_PROBLEM DESCRIPTION_: Give a verbatim quotation of every record.

_RECORDS SUPPLIED_:
- C2H5* dissociation into CH3* and CH2* on Mo(111): optB88-vdW//rev-vdW-DF2 (remark: the same calculation in rev-vdW-DF2 missed its lab check) E_a from the adsorbed reactant 1.07 eV
- the reaction CuO(acac)* → CuO* + acac* on Cu(111), acac: acetylacetonate: optB88-vdW//rev-vdW-DF2 (remark: the same calculation in rev-vdW-DF2 missed its lab check; an earlier saddle may be higher) E_a from the adsorbed reactant 0.87 eV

Computed values

Mg (10$\bar{1}$0)/YGe$_3$ (001) was studied in r2SCAN+rVV10, where its work of separation W$_{sep}$ equals 1.51 J/m², its d$_{min}$ (film–substrate) equals 2.57 Å and its work function of Mg minus that of YGe$_3$ equals -0.386 eV.
Within r2SCAN+rVV10, TiSi$_2$ (010) [Cmcm]/AlGaN$_2$ (010) [wurtzite (10-10)] (remark: this method failed a lab check: work of separation) is found to have a work of separation W$_{sep}$ of 2.55 J/m².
Calculated properties

| formula | space group | method | result | measured |
|---|---|---|---|---|
| AuCu3-type LaPd3 | - | SCAN | unit-cell edge length a 4.186 Å | a = 4.226 Å (295 K) |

_ANSWER TO THE PROBLEM_:
- C2H5* dissociation into CH3* and CH2* on Mo(111): optB88-vdW//rev-vdW-DF2 (remark: the same calculation in rev-vdW-DF2 missed its lab check) E_a from the adsorbed reactant 1.07 eV
- the reaction CuO(acac)* → CuO* + acac* on Cu(111), acac: acetylacetonate: optB88-vdW//rev-vdW-DF2 (remark: the same calculation in rev-vdW-DF2 missed its lab check; an earlier saddle may be higher) E_a from the adsorbed reactant 0.87 eV

Computed values

Mg (10$\bar{1}$0)/YGe$_3$ (001) was studied in r2SCAN+rVV10, where its work of separation W$_{sep}$ equals 1.51 J/m², its d$_{min}$ (film–substrate) equals 2.57 Å and its work function of Mg minus that of YGe$_3$ equals -0.386 eV.
Within r2SCAN+rVV10, TiSi$_2$ (010) [Cmcm]/AlGaN$_2$ (010) [wurtzite (10-10)] (remark: this method failed a lab check: work of separation) is found to have a work of separation W$_{sep}$ of 2.55 J/m².
Calculated properties

| formula | space group | method | result | measured |
|---|---|---|---|---|
| AuCu3-type LaPd3 | - | SCAN | unit-cell edge length a 4.186 Å | a = 4.226 Å (295 K) |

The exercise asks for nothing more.